What Accenture’s Quarterly Earnings Tells Us about Enterprise IT Spend: “All Strategies Lead to Technology”

Accenture, the world’s largest IT consulting firm, recently reported it’s fourth quarter earnings and full fiscal year end on September 22nd. While there’s no shortage of bad news and sentient on the economy, Accenture is demonstrating resilience and an encouraging 2023 outlook (besides headwinds caused by the strong dollar) that can serve as a bellwether general enterprise IT spend, which includes a massive eco-system SaaS and IT services vendors, large and small.

Summary

-          4th quarter revenue of $15.4 billion which increased 15% in USD and 22.4% in local currency

-          14.7% operating margin which expanded slightly

-          32% gross margins (lower than I would have expected considered premium price points and that middle market IT services firms are ~40+%)

-          $61.6 billion revenue for fiscal full year 2022, a record increase of 22% in USD and 26% in local currency

-          15.2% operating margin which expanded slightly

-          A record $8.8 billion of Free cash for the year and $3.6 billion for 4th quarter

-          $18.4 billion of new bookings for the fourth quarter and a record $71.7 billion for full year, a 21% increase in USD and 25% increase in local currency over full-year fiscal 2021

-          For fiscal year 2023, Accenture expects revenue growth of 8% to 11% in local currency (sandbagging considering economic and currency headwinds?)

Other Quantitative Nuggets

-          721k employees!!

-          91% utilization (efficient!)

-          19% voluntary employee attrition (not surprising when you have 700k+ employees)

-          $3.4b spent on 38 acquisitions avg. $89mm an acquisition (wow!)

-          47% of employees are women (impressive!)

Themes

-          “While industries and markets are being affected differently, there are two common themes: all strategies lead to technology, particularly cloud, data, AI and security, which are fundamental to its strong digital core. Our cloud business is now $26 billion and grew 48%, with Cloud First being the biggest driver of the growth.”

-          “Companies are also seeking to execute compressed transformations, the second theme. These mean bold programs on accelerated time frames often spanning multiple parts of the enterprise at the same time. Managed services have become increasingly strategic as companies seek to move faster and leverage our digital platform and talent, and they are turning to Accenture because of our excellence across the enterprise. We are unmatched in terms of breadth and depth of capabilities and industry coverage.”

Opportunities

1.       “Total enterprise reinvention. We are helping our clients transform every part of their business with technology from building a digital core to optimizing operations to achieve agility, efficiency and resilience to accelerating their growth agendas.” (this seems broad and intangible. Likely to face headwinds in tight market)

2.       “Systematic transformation: 68% of CFOs say they today have either three or more transformation programs either going right now or about to start in parallel.” (I wonder what this % was in prior survey periods? Tough to gauge if that’s strong or weak)

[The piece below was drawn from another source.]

Simulation summary

Task: estimate the HSE06+SOC result for positive charge carriers (holes) in La2Si3O9 (P63/m, #176).
Answer: Seebeck coefficient (1e+18 cm⁻³ doping, 300 K) 699 μV/K, Seebeck coefficient (1e+19 cm⁻³ doping, 300 K) 500 μV/K, Seebeck coefficient (1e+20 cm⁻³ doping, 300 K) 304 μV/K and Seebeck coefficient (1e+21 cm⁻³ doping, 300 K) 120 μV/K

3.       “Total Enterprise Reinvention. We are helping our clients transform every part of their business with technology from building a digital core to optimizing operations to achieve agility, efficiency and resilience to accelerating their growth agendas.”

“Unilever, one of the world's largest consumer goods companies is an example of a company that is leading in total enterprise reinvention. Together, we are setting a new industry standard by reinventing technology delivery with cutting-edge automation, delivering cloud migration at scale, the largest ERP migration to the cloud and the industry and shifting to technology solutions that support their growth strategy.”

4.       “And as our clients build their digital core, security continues to be more important than ever. With over $6 billion in revenue and 45% growth, our integrated security capabilities from identity to threat intelligence to manage security services to incident response are critical as our clients respond to increasing risk as the security landscape widens.”

 

In conclusion, a surprisingly upbeat report and decent forecast, despite the strong dollar, that is a bright spot of recent public company earnings reports which have mostly been downers, and self-fulfilling prophecies of the doom and gloom ahead of us. As analysts have said “digital transformation projects largely remain non-discretionary thus cushioning companies such as Accenture from a much severe impact from any spending cut by businesses.”